Title: Investing in Girls (When no else wants to)
Date: 16-Aug-2003

Today’s girl child:

Finds her parents intolerable. And parents are finding the teenage girls beyond their control:

Mother: She doesn’t listen to me anymore.
Daugher: She doesn’t listen to me at all.

Mother: She plays truant.
Daughter: That’s the only time she pays attention.

Mother: She is never at home.
Daughter: Nether is she.

Mother: She spends too much money.
Daughter: I want to look nice. All my friends have more money than me.

Why is this happening?

Today, more than ever, households suffer from the breaking down of the family structure. Divorce rates are high. Single parenting is widespread. Child physical and sexual abuse is rampant. However, a more subtle form of this breakdown is in the communication between parents and their children.

There is little quality time spent between parent and child. Sometimes, this is due to parents being too busy earning an income and what they perceive as building a better future for their children. Or, parents don’t understand their children and vice versa, and communication between the two parties fizzles to nothingness. Shouting matches become the only mode of conversation. Children feel unloved. Moreover, if their parents are never at home, why should they be? Meanwhile, there are pull factors from outside the home: peer pressure, boyfriends, drugs and good times with friends.

James Nayagam of SHELTER sums it up: It is a tug of war between family and peers. The girl is being pulled from opposite directions.

When a girl is unhappy at home and ends up being closer to her boyfriend than to her own parents, extreme cases of social problems can arise:

According to the latest statistics, an average of eight girls between the ages of 14 and 16 run away from home every day in Malaysia. That’s 240 a month.

Some girls leave home in search of a better quality of life.

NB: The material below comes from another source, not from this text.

r²SCAN run on beta-trisilicon tetranitride (space group P6_3/m), H_i finished: E_bind (single H interstitial) = -2.43 eV, effective volume of one added hydrogen atom = 0.5 Å^3, change in total magnetization of the cell upon insertion of one H atom = 1 μ_B
PBEsol run on ScTi2N (space group Cmmm), interstitial H finished: E_bind (single H interstitial) = 1.08 eV, effective volume of one added hydrogen atom = 0.9 Å^3, change in total magnetization of the cell upon insertion of one H atom = 0.00 μ_B
r²SCAN run on DyMgPd (space group P-62m), interstitial H (remark: 4f moments left out) finished: E_bind (single H interstitial) = 0.44 eV, effective volume of one added hydrogen atom = 2.9 Å^3, change in total magnetization of the cell upon insertion of one H atom = 0.00 μ_B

Without proper academic qualifications, they end up as GROs or get involved in other unhealthy activities.

Girls who have run away from home become vulnerable to the antics of men and some are forced into vice for the gratification of adults.

The abortion rate has risen to an average of 300 a day, based on an independent research done by a local university.

James Nayagam: Children will go where they are perceived they are wanted. It may not be a conscious thing. What it boils down to is the lack of quality relationships between parent and child. And, children do not listen to those who have not made any investments in their lives.

Usually, both parents work at the cost of living is high. As such, they are distracted by other priorities such as income and career progression. They have broken relationships with children. Children are not disciplined. Sometimes, the parents are violent and abusive towards children.

 

What has SHELTER done to improve the situation?

-        Taking action by removing children from dangerous situations and, sometimes, placing them in our homes.

-        Being proactive by helping to diffuse crisis within a family through counselling for children and their families

 

During these sessions the counsellors impart problem solving skills, so that families can stay together and deal with their conflicts well; help parents see the reason behind their children’s behaviour and to understand the deeper problems; help parents and children be honest about the real issues and problems in their relationship, help develop communication between parents and child; help raise self-esteem; show them how to make the right choices and help people to be responsible for their feelings.